Would You Fly in a Pilotless Aircraft?

Pilotless Aircraft

As science continues to evolve, aircraft technology is reaching heights that people had never thought possible. Pilotless planes are now on the horizon for civilian flights. The armed forces have used unmanned aircraft for some time now, but are restricted to fly in military war zones only. Jetstream on the other hand, has a vision of developing a commercial aircraft that can operate in the same skies as manned civilian flights one day. Although at this point in the developmental process it is too new of a concept to adopt for passenger travel, engineers behind the technology do believe passengers flying in totally pilot-less planes are the future of air travel.

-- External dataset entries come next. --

- Pb2MnBr6 (C2/m): r2SCAN+U+rVV10 electron mass within layers 0.53 m_e, electron density of states mass 0.82 m_e, effective density of conduction states at 300 K 1.8e+19 per cm³, distance to the next conduction band of its spin 0.31 eV, hole mass 5.0 m_e, hole mass within layers 3.9 m_e
- La6PdAu (I4/mmm): r²SCAN nearest neighbours (La–Au) 3.21 Å, nearest neighbours (La–Pd) 3.21 Å, nearest neighbours (La–La) 3.38 Å
- Be2Am2GeO7 (P-421m): r2SCAN shifted to the HSE06 gap onset of direct absorption at 1 per μm 3.18 eV, calculated onset above band gap 0.02 eV, onset of direct absorption at 10 per μm 3.24 eV, direct absorption at 589 nm 0.00 per μm, efficiency of an ideal solar cell 0.5 μm thick by direct absorption 3.0 %
- K2Y2SnS6 (C2/m): r2SCAN+rVV10 field gradient Vzz (K) -1.95 ×10²¹ V/m², field gradient's asymmetry (K) 0.10, quadrupole coupling size (K) 2.85 MHz, highest NQR line (K) 1.43 MHz, field gradient Vzz (Y) 2.58 ×10²¹ V/m², field gradient's asymmetry (Y) 0.03
- BaCaLa2 (P4mm): r²SCAN formation energy 0.1 eV/atom
- Zr2PbC MAX phase: r²SCAN wavelength (dip in reflectance) 700 nm, reflectance (dip in reflectance) 48 %
- CaCoF4 (I4/mcm): HSE06 calculated band gap 5.3 eV
- ZrNi4Rh (F-43m): r²SCAN wavelength (dip in reflectance) 420 nm, reflectance (dip in reflectance) 49 %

The reasoning behind the development of a robotic aircraft is to carry out missions that are too high-risk for onboard pilots. However, a pilot remains on ground to over see operations and make any last-minute emergency decisions if necessary. Researchers are also finding that unmanned aircraft are able to out perform human thinking and at a lower cost can carry out tasks such as traffic monitoring, border patrolling, police surveillance, checking power lines, monitor forest fires, nuclear-power accidents, and search missions.

Engineers have designed the system to detect certain clouds to avoid adverse weather conditions; infra-red detectors to detect machinery or living organisms in an area where an emergency landing may need to take place. If the detectors identify heat of some sort the system will re-route to the nearest opened field. More intelligent than auto-pilot and capable of almost of decision making jobs of a pilot, the unmanned aircraft is the aircraft of the future.

Britain’s Jetstream 41 is the first aircraft to go on a test flight over the Irish Sea and pilots onboard explained how the system was able to detect problems before they could. The pilotless program is very well capable of making proficient decisions and safe from human error.

ASTRAEA (Autonomous Systems Technology Related Airborne Evaluation and Assessment), the organization responsible for running the tests flights, has collected 99 million dollars in investments from the British government enabling them to perform extensive research and developmental process. Safety is their number one priority and until the program is seamless, unmanned aircraft will continue in military operations only.